Cobb-Douglas Utility Function
In the realm of economics, the Cobb-Douglas utility function serves as a fundamental tool for depicting a consumer's preferences for two types of commodities. This function is particularly useful because it provides a straightforward representation of how consumers derive satisfaction, or 'utility', from different combinations of goods. The general expression of the Cobb-Douglas utility function is given by \(U(x, y) = x^{a} y^{1-a}\). Here, \(x\) and \(y\) are quantities of two commodities and \(a\) is a parameter that must lie between zero and one.
The parameter \(a\) signifies how much weight or importance a consumer assigns to one commodity compared to the other. This flexibility makes it possible to model a variety of consumer preferences. Key features of this utility function include constant proportional trade-offs between goods, making it easier to study consumer behavior. It is often visualized using indifference curves which represent levels of satisfaction across different combinations of goods.

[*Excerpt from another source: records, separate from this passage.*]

Relaxed crystal structures

ZrInAl2 (I4/mmm), relaxed in r2SCAN:
{"group": "I4/mmm", "cell": {"a": 4.09, "c": 9.224}, "sites": [["Zr", "2a", 0, 0, 0], ["Al", "4d", 0, 0.5, 0.25], ["In", "2b", 0, 0, 0.5]]}

ZrGaAlGe (I-4m2), relaxed in r2SCAN:
{"group": "I-4m2", "cell": {"a": 3.863, "c": 9.227}, "sites": [["Zr", "2a", 0, 0, 0], ["Ge", "2b", 0, 0, 0.5], ["Al", "2c", 0, 0.5, 0.25], ["Ga", "2d", 0, 0.5, 0.75]]}

AlZrTe2 (P-3m1), relaxed in r2SCAN:
{"group": "P-3m1", "cell": {"a": 3.936, "c": 8.06}, "sites": [["Zr", "1a", 0, 0, 0], ["Al", "1b", 0, 0, 0.5], ["Te", "2d", "1/3", "2/3", 0.2317]]}

ZrGaAlGe (I-4m2), relaxed in r2SCAN:
{"group": "I-4m2", "cell": {"a": 3.967, "c": 8.711}, "sites": [["Zr", "2a", 0, 0, 0], ["Al", "2b", 0, 0, 0.5], ["Ge", "2c", 0, 0.5, 0.25], ["Ga", "2d", 0, 0.5, 0.75]]}

LiMgZrAl (F-43m), relaxed in r2SCAN:
{"group": "F-43m", "cell": {"a": 6.724}, "sites": [["Zr", "4a", 0, 0, 0], ["Al", "4c", 0.25, 0.25, 0.25], ["Li", "4b", 0.5, 0.5, 0.5], ["Mg", "4d", 0.75, 0.75, 0.75]]}

ZrGaAlSi (I-4m2), relaxed in r2SCAN:
{"group": "I-4m2", "cell": {"a": 3.816, "c": 9.105}, "sites": [["Zr", "2a", 0, 0, 0], ["Si", "2b", 0, 0, 0.5], ["Al", "2c", 0, 0.5, 0.25], ["Ga", "2d", 0, 0.5, 0.75]]}

ZrZnAlGe (I-4m2), relaxed in r2SCAN:
{"group": "I-4m2", "cell": {"a": 3.823, "c": 9.396}, "sites": [["Zr", "2a", 0, 0, 0], ["Ge", "2b", 0, 0, 0.5], ["Al", "2c", 0, 0.5, 0.25], ["Zn", "2d", 0, 0.5, 0.75]]}

ZrGaAl2 (P4/mmm), relaxed in PBEsol:
{"group": "P4/mmm", "cell": {"a": 4.054, "c": 4.077}, "sites": [["Zr", "1a", 0, 0, 0], ["Ga", "1c", 0.5, 0.5, 0], ["Al", "2e", 0, 0.5, 0.5]]}

ZrZnAlGe (Pmmm), relaxed in r2SCAN:
{"group": "Pmmm", "cell": {"a": 3.973, "b": 3.964, "c": 4.291}, "sites": [["Zr", "1a", 0, 0, 0], ["Ge", "1f", 0.5, 0.5, 0], ["Al", "1d", 0.5, 0, 0.5], ["Zn", "1g", 0, 0.5, 0.5]]}

ZrInAl2 (P4/mmm), relaxed in r2SCAN:
{"group": "P4/mmm", "cell": {"a": 4.265, "c": 4.122}, "sites": [["Zr", "1a", 0, 0, 0], ["In", "1c", 0.5, 0.5, 0], ["Al", "2e", 0, 0.5, 0.5]]}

Marginal Rate of Substitution
Imagine you're deciding how to divide your budget between ice cream and cake. The decision often involves giving up some of one to gain more of the other. The rate at which you are willing to make that trade is called the Marginal Rate of Substitution (MRS). In mathematical terms, MRS is defined as the negative ratio of the marginal utilities of two goods.
For the Cobb-Douglas utility function, the MRS can be calculated using the formula \( MRS = -\frac{a}{1-a} \frac{y}{x} \). This formula shows how the ratio of the quantities \(y\) and \(x\) changes as \(a\) varies, reflecting the shift in preferences. The MRS diminishes as more of \(x\) is consumed, highlighting the principle of diminishing marginal utility, where more of a good decreases its extra satisfaction relative to others.
Partial Derivatives
In calculus, partial derivatives play a key role in understanding changes in multivariable functions, especially in utility functions like Cobb-Douglas. Here, partial derivatives show the rate of change of utility with respect to a change in one of the goods, while keeping the other constant. For a Cobb-Douglas utility \(U(x, y) = x^{a} y^{1-a}\), the partial derivatives are:
  • \(\frac{\partial U}{\partial x} = a x^{a-1} y^{1-a}\)

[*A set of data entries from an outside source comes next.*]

Relaxed structures: BaAg3Sb2

Films of BaAg3Sb2 were cut with (100) or (110) faces. Each has the bulk's composition, and bare surfaces. Indices refer to the conventional cell of the ordered crystal (C2/m). The in-plane lattice was held at the bulk's, and all atoms relaxed.

BaAg3Sb2 (C2/m), relaxed in PBEsol:
{"group": "C2/m", "cell": {"a": 17.342, "b": 4.586, "c": 8.306, "beta": 115.05}, "sites": [["Ag", "4i", 0.0405, 0, 0.3871], ["Ag", "4i", 0.0891, 0.5, 0.6463], ["Ag", "4i", 0.1931, 0.5, 0.4598], ["Ba", "4i", 0.1453, 0, 0.0707], ["Sb", "4i", 0.0226, 0.5, 0.1927], ["Sb", "4i", 0.1937, 0, 0.6968]]}

The (100) surface of BaAg3Sb2 (C2/m), 7.9 Å film, relaxed in r2SCAN:
12
Lattice="4.6732 0 0 0 8.3823 0 0 0 19.1108" pbc="T T F"
Sb 2.337 8.127 6.424
Ag 0 6.602 6.557
Ba 2.337 3.056 7.396
Ag 0 0.326 8.281
Ag 2.337 6.678 8.846
Sb 0 5.047 8.941
Sb 0 2.333 10.169
Ag 2.337 0.703 10.264
Ag 0 7.055 10.83
Ba 2.337 4.324 11.715
Ag 0 0.779 12.554
Sb 2.337 7.636 12.687

The (100) surface of BaAg3Sb2 (C2/m), 7.9 Å film, relaxed in PBEsol:
12
Lattice="4.587 0 0 0 8.3057 0 0 0 19.1108" pbc="T T F"
Sb 2.293 8.035 6.489
Ag 0 6.478 6.607
Ba 2.293 3.024 7.415
Ag 0 0.313 8.288
Ag 2.293 6.598 8.9
Sb 0 5.001 8.957
Ag 2.293 0.715 10.211
Sb 0 2.313 10.153
Ag 0 7.001 10.823
Ba 2.293 4.29 11.696
Ag 0 0.835 12.504
Sb 2.293 7.584 12.621

The (110) surface of BaAg3Sb2 (C2/m), 13.2 Å film, relaxed in r2SCAN:
36
Lattice="8.3823 -0.0068 0 -3.697 8.3379 0 0 0 25.8043" pbc="T T F"
Ag 1.459 7.723 6.845
Ba 5.164 6.124 6.878
Sb 0.22 5.378 7.023
Sb 1.56 0.954 7.859
Ag 2.227 3.666 7.937
Ag 4.7 1.952 8.28
Sb 7.053 0.421 8.428
Ag -0.381 7.441 9.029
Ag 2.192 6.172 9.365
Sb 4.342 4.314 9.726
Ba -0.555 3.579 9.983
Ag 2.738 1.756 10.349
Ag 5.43 0.644 10.849
Ba -3.253 7.443 11.274
Sb 0.245 6.704 11.67
Ag 2.395 4.929 12.013
Ag 4.756 3.269 12.353
Sb 1.446 2.298 12.747
Sb 6.933 1.591 13.058
Ag 3.623 0.619 13.452
Ag 2.287 7.297 13.792
Sb 4.437 5.523 14.134
Ba -0.447 4.79 14.53
Ag 2.949 3.245 14.955
Ag 5.641 2.133 15.456
Ba 0.552 0.317 15.821
Sb 0.34 7.913 16.078
Ag 2.49 6.055 16.439
Ag 5.063 4.786 16.775
Sb 1.327 3.468 17.376
Ag 3.679 1.937 17.524
Ag 6.153 0.223 17.868
Sb 6.819 2.935 17.945
Sb 4.462 6.848 18.781
Ba -0.482 6.103 18.927
Ag 3.223 4.504 18.96

The (110) surface of BaAg3Sb2 (C2/m), 13.2 Å film, relaxed in PBEsol:
36
Lattice="8.3057 -0.0078 0 -3.6643 8.1861 0 0 0 25.8043" pbc="T T F"
Ag 1.376 7.64 6.903
Ba 5.106 6.001 7.002
Sb 0.217 5.28 7.154
Sb 1.61 0.945 7.931
Ag 2.225 3.619 8.032
Ag 4.608 1.927 8.315
Sb 6.971 0.439 8.458
Ag -0.365 7.306 9.123
Ag 2.206 6.111 9.421
Sb 4.304 4.241 9.813
Ba -0.546 3.513 10.052
Ag 2.741 1.714 10.434
Ag 5.391 0.631 10.845
Ba -3.223 7.326 11.286
Sb 0.243 6.564 11.711
Ag 2.384 4.835 12.02
Ag 4.694 3.188 12.395
Sb 1.442 2.269 12.771
Sb 6.86 1.547 13.033
Ag 3.608 0.629 13.409
Ag 2.254 7.168 13.784
Sb 4.395 5.439 14.093
Ba -0.445 4.684 14.519
Ag 2.911 3.186 14.959
Ag 5.561 2.102 15.37
Ba 0.543 0.312 15.752
Sb 0.334 7.762 15.991
Ag 2.432 5.892 16.383
Ag 5.003 4.697 16.681
Sb 1.331 3.378 17.347
Ag 3.694 1.889 17.489
Ag 6.077 0.197 17.772
Sb 6.692 2.872 17.874
Sb 4.421 6.723 18.65
Ba -0.468 6.002 18.803
Ag 3.262 4.362 18.901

  • \(\frac{\partial U}{\partial y} = (1-a) x^{a} y^{-a}\)
These derivatives, often referred to as marginal utilities, reveal how the utility shifts as more of either \(x\) or \(y\) is consumed. The concept is crucial for deriving the MRS, which helps understand consumer trade-offs and optimize their satisfaction.
Indifference Curves
Indifference curves are a vital concept in microeconomics, representing various combinations of two goods that provide the same level of utility to the consumer. For the Cobb-Douglas utility function, each curve reflects a different utility level and typically has a convex shape. This convexity indicates that as a consumer substitutes one good for another, they require increasing amounts of the second good to maintain the same level of satisfaction.
The slope of the indifference curve at any point is the Marginal Rate of Substitution (MRS), which shows the trade-off ratio the consumer is willing to accept. The fact that these curves never intersect reflects the consistency of consumer preferences. Analyzing these curves helps economists understand how consumers allocate their resources and how changes in prices and income affect their choices.